Even weaker time orderings have been used. We will study one of these, based on the idea of causality, when we come to ISIS later in this chapter.

Overlapping Groups

As we mentioned earlier, a process can be a member of multiple groups at the same time. This fact can lead to a new kind of inconsistency. To see the problem, look at Fig. 2-35, which shows two groups, 1 and 2. Processes A, B, and C are members of group 1. Processes B, C, and D are members of group 2.

Fig. 2-35.Four processes, A, B, C, and D, and four messages. Processes B and C get the messages from A and D in a different order.

Now suppose that processes A and D each decide simultaneously to send a message to their respective groups, and that the system uses global time ordering within each group. As in our previous example, unicasting is used. The message order is shown in Fig. 2-35 by the numbers 1 through 4. Again we have the situation where two processes, in this case B and C, receive messages in a different order. B first gets a message from A followed by a message from D. C gets them in the opposite order.

The culprit here is that although there is a global time ordering within each group, there is not necessarily any coordination among multiple groups. Some systems support well-defined time ordering among overlapping groups and others do not. (If the groups are disjoint, the issue does not arise.) Implementing time ordering among different groups is frequently difficult to do, so the question arises as to whether it is worth it.

Scalability

Our final design issue is scalability. Many algorithms work fine as long as all the groups only have a few members, but what happens when there are tens, hundreds, or even thousands of members per group? Or thousands of groups? Also, what happens when the system is so large that it no longer fits on a single LAN, so multiple LANs and gateways are required? And what happens when the groups are spread over several continents?
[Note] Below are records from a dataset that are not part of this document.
Calculated properties

At the r²SCAN level, LaW2SiGeC (P4mm, #99) shows a theoretical VBM–CBM gap of 0.00 eV.

At the B1WC level, Li2H6PtO6 (P-3, #147) (-0.75% biaxial strain parallel to (0001)) shows a theoretical VBM–CBM gap of 4.37 eV.

According to B1WC, MoO3 (P63) (-1.2% biaxial strain in the (10-10) plane) has a theoretical VBM–CBM gap of 3.51 eV. As measured, unstrained MoO3 (Pnma) has an optical gap of 3.05 eV (direct edge, optical spectra).

At the GGA-PBEsol level, Na2AgCl3 (I4/mmm, #139) shows a theoretical VBM–CBM gap of 1.83 eV.

At the HSE06 level, LaPdAl (P-6m2, #187) (keeping the LaPdGa lattice) shows a theoretical VBM–CBM gap of 0.00 eV.

At the DD-RSH-CAM level, Ba2AlTaO6 (Fm-3m) shows a theoretical VBM–CBM gap of 6.48 eV.

At the HSE06 level, CaHgO2 (P63/mmc) shows a theoretical VBM–CBM gap of 3.72 eV.

According to rev-vdW-DF2, ScPb2TaO6 (Amm2) has a theoretical VBM–CBM gap of 2.88 eV.

According to HSE06, Ru2Rh3Al5 (P4/mmm, #123) has a theoretical VBM–CBM gap of 0.00 eV.

According to HSE06+D3(BJ), Sb4O2S2TeSe (Cm, #8) (under uniaxial strain of +2% in the [010] direction, other dimensions fixed) has a theoretical VBM–CBM gap of 1.42 eV.

According to r²SCANh, La2S2Te (P-3m1, #164) has a theoretical VBM–CBM gap of 2.68 eV.

At the HSE06 level, AgMgInSe3 (Cm, #8) shows a theoretical VBM–CBM gap of 1.21 eV.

The presence of gateways can affect many properties of the implementation. To start with, multicasting becomes more complicated. Consider, for example, the internetwork shown in Fig. 2-36. It consists of four LANs and four gateways, to provide protection against the failure of any gateway.

Fig. 2-36.Multicasting in an internetwork causes trouble.

Imagine that one of the machines on LAN 2 issues a multicast. When the multicast packet arrives at gateways G1 and G3, what should they do? If they discard it, most of the machines will never see it, destroying its value as a multicast. If, however, the algorithm is just to have gateways forward all multicasts, then the packet will be copied to LAN 1 and LAN 4, and shortly thereafter to LAN 3 twice. Worse yet, gateway G2 will see G4 's multicast and copy it to LAN 2, and vice versa. Clearly, a more sophisticated algorithm involving keeping track of previous packets is required to avoid exponential growth in the number of packets multicast.

Another problem with an internetwork is that some methods of group communication take advantage of the fact that only one packet can be on a LAN at any instant. In effect, the order of packet transmission defines an absolute global time order, which as we have seen, is frequently crucial. With gateways and multiple networks, it is possible for two packets to be "on the wire" simultaneously, thus destroying this useful property.